As a nice footnote, it’s worth mentioning that Crimson Desert is currently the final disc-based release I bought on day one. I’m absolutely proud of that fact, as it feels almost ridiculous to say it, but nonetheless in the short time I’ve been playing, I feel like I’ve had value for money. Having done so much Game Passing over the last four years or so, to come in with a game that feels so startlingly modern by buying it in the most traditional way is yet another contradiction that upends any sense of dull equilibrium around Crimson Desert. In a grander view, it feels like the 30-year tradition of the MMO being crystalised back into single player with a triumphant array of content and systems re-tooled for solo, and perhaps its air of freshness is down to my lack of MMO play.
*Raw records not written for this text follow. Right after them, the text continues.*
Q: What does SevenNet-l3i5 (machine-learned potential) give for Se substituting for Br in Cs2PdI2Br4 [I4/mmm] (1 in 16)?
A: The substitution energy is 1.0 eV.

Q: What does OFR2 give for a lead-on-nickel substitution (Pb$_{Ni}$) in ilmenite NiTiO$_{3}$ [R-3] (substituted fraction x = 1/8) (remark: not the ground state)?
A: The calculated max. energy gap near E$_{F}$ is 1.256 eV and the calculated energy gap between occupied and unoccupied states is 1.256 eV.

Task: estimate the r2SCAN result for a neutral H interstitial in Y6RuO12 [R-3] (38-atom cell, from the pure elements).
Answer: formation energy E$_{f}$ -1.6 eV

Q: What does GAM give for a zinc-on-nickel substitution (Zn$_{Ni}$) in orthorhombic NiCuGa$_{4}$ [Fmmm] (substituted fraction x = 1/4)?
A: The density of electronic states g(E) within roughly 0.4 eV on either side of the Fermi level is 0.385 states/eV per atom.

Task: estimate the PET-OMat-S (machine-learned potential) result for CoAl [P213].
Answer: G$_{VRH}$ 70.11 GPa, VRH Young's modulus 183.3 GPa, elastic tensor component C$_{11}$ 265.8 GPa, elastic tensor component C$_{12}$ 104.5 GPa, elastic tensor component C$_{44}$ 63.84 GPa and Poisson's ratio from the Hill-averaged bulk and shear moduli 0.307
Experimentally, CoAl (B2, Pm-3m) has a Young's modulus of 294 GPa.

Q: What does HSE06 give for the (001) surface of AuCu3In [Imma] (6.4 Å film)?
A: The E$_{vac}$ − E$_{F}$ is 4.1 eV.

Task: estimate the HSEsol result for a (110) film of La2AsSb (about 9 Å thick ({100} on the underlying cubic axes)) (remark: doubtful: this k-mesh is coarse for a metal).
Answer: E$_{vac}$ − E$_{F}$ 3.9 eV

Task: estimate the HSE06+D3(BJ) result for a titanium-on-bismuth substitution (Ti$_{Bi}$) in α-Bi$_{2}$Se$_{3}$ (substituted fraction x = 1/14).
Answer: calculated energy gap between occupied and unoccupied states 0.686 eV, M$_{tot}$ per cell 1 μB and highest spin magnetic moment among all atomic sites 0.923 μB

Q: What does r2SCAN give for Ti4VIr3 [I4/mmm]?
A: The volume is 15 Å³ per atom.

Task: estimate the r2SCAN result for tetragonal ordered NiZr$_{0.625}$Ti$_{0.375}$ [I4/mmm] (remark: doubtful: the cells may be in different spin or electronic states, so their differences needn't come from the stated change).
Answer: density of electronic states g(E) within roughly 0.4 eV on either side of the Fermi level 1.062 states/eV per atom and ΔE$_{mix}$ vs. I4/mmm NiTi and I4/mmm NiZr 24.52 meV per atom

Q: What does PBEsol give for a gallium-on-silicon substitution (Ga$_{Si}$) (next to 4 Hf and 4 Si) in monoclinic HfSi$_{2}$ [C2/c] (substituted fraction x = 1/20)?
A: The substitution energy is 0.0 eV.

Task: estimate the SevenNet-0 (machine-learned potential) result for tetragonal NaLiSeO$_{4}$ [I-4].
Answer: G$_{VRH}$ 11.14 GPa, VRH Young's modulus 29.85 GPa, elastic tensor component C$_{11}$ 45.83 GPa, elastic tensor component C$_{12}$ 22.87 GPa, elastic tensor component C$_{13}$ 26.15 GPa and elastic tensor component C$_{33}$ 37.92 GPa

Task: estimate the HSE06 result for SnAg$_{2}$BeS$_{4}$ (100) [#82] (11.3 Å thick).
Answer: mean distance to the closest neighbouring atom 2.217 Å, height difference between the highest and lowest nuclei in the film 11.89 Å and shortest interatomic distance 1.982 Å

Task: estimate the r2SCAN result for the (100) tetragonal Pd$_{4}$Au$_{3}$Sn surface [I4/mmm] (film thickness 6.3 Å).
Answer: E$_{surf}$ 1.2 J m-2

Task: estimate the r2SCAN result for monoclinic Cs$_{4}$LiNi$_{5}$S$_{8}$ [Pm] (dopants on nearby sites) (remark: doubtful: the moment doesn't fit the electron count, so bands are partly filled on this k-mesh).
Answer: M$_{tot}$ per cell 1.84 μB and highest spin magnetic moment among all atomic sites 0.547 μB

Q: What does r2SCAN give for trigonal BaSrNiF$_{6}$ [P3m1] (remark: doubtful: the cell and its end members may not have kept one structure)?
A: The ΔE$_{mix}$ vs. P-3m1 Ba$_{2}$NiF$_{6}$ and P-3m1 Sr$_{2}$NiF$_{6}$ is 14.84 meV per atom.

Task: estimate the HSE06 result for orthorhombic ordered PtGe$_{0.5}$Sn$_{0.5}$ [Pmmn].
Answer: density of electronic states g(E) within roughly 0.4 eV on either side of the Fermi level 0.306 states/eV per atom

Task: estimate the r2SCAN result for the (010) monoclinic HgSn$_{3}$SbAs surface [P2$_{1}$/m] (film thickness 4.1 Å).
Answer: E$_{surf}$ 0.3 J m-2

Task: estimate the r2SCAN result for a neutral vacant indium site (Va$_{In}$) in tetragonal Mg$_{2}$TiRh$_{4}$In [P4/mmm] (32-atom supercell, referenced to the pure elements).
Answer: formation energy E$_{f}$ 3.9 eV

Task: estimate the HSE06 result for the (001) monoclinic Mg$_{2}$Au$_{3}$Ag$_{4}$ surface [C2/m] (film thickness 8.1 Å).
Answer: E$_{vac}$ − E$_{F}$ 4.6 eV

Q: What does PBEsol give for a neutral vacant hafnium site (Va$_{Hf}$) (site 3 of 3) in orthorhombic Hf$_{5}$Ru$_{6}$Sn [Immm] (24-atom supercell, referenced to the pure elements)?
A: The formation energy E$_{f}$ is 5.1 eV.

Task: estimate the DD-PBE0 result for a lead-on-antimony substitution (Pb$_{Sb}$) in trigonal CsCaSbCl$_{6}$ [P312] (16.7% Pb-doped) (remark: doubtful: the k-mesh, or the interpolation on it, may be too coarse).
Answer: calculated max. energy gap near E$_{F}$ 4.361 eV and calculated energy gap between occupied and unoccupied states 1.018 eV

Task: estimate the PET-OMAD-S (machine-learned potential) result for trigonal CsYCdBr$_{6}$ [P312].
Answer: E$_{form}$ -1.7 eV per atom

Q: What does HSE06 give for the (101) tetragonal Mg$_{2}$La$_{3}$In surface [P4/mmm] (film thickness 14.8 Å)?
A: The density of electronic states g(E) within roughly 0.2 eV on either side of the Fermi level is 0.807 states/eV per atom.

But to compare it to another new release, Bungie’s Marathon, we find that after a week, Crimson Desert looks to have double the sales. Marathon’s beautifully bold visual style and infographic design sings to me like the fawning Designers Republic fanboy I really am, but its multiplayer focus kills any enthusiasm dead. And that’s the tragedy of Marathon as the service game’s potential terminus; gimme a service game for single player and I might put years into that shit too. Crimson Desert works as an illustration of sorts for how that might look after a couple of years. Those piles of systems feel like an MMO after a shitload of content updates, with the crowded control methods betraying how they had to be crowbarred into a gamepad setup. But at the same time, it suggests what could be possible. The world is the star here, and you can always add characters to the world if you’re not hell-bent on changing it forever with some terribly impactful and important story. Instead, consider my creaky desires for Cyberpunk - to be a container of biographies, not narratives. No AAA game has come closer to fulfilling that dream than Crimson Desert, for it would seem so easy to make new playable characters and drop them, literally from the heavens, into its world of bonkers-grade environment and systems. And what a world it is! I sincerely hope the content updates don’t spoil the magic by shackling the player back into main-story orthodoxy, as suggested by comments from a shareholder call. I hope the game is simply too wild to be constrained by such a thing, but if that does ever happen, at least we had that time where Crimson Desert felt as wild and as free as the world it gave you.
[21]
Look, if it was acceptable to use every single button to put a suppressor on a pistol in MGS3, then it’s acceptable for to use every single button to move a block in Crimson Desert.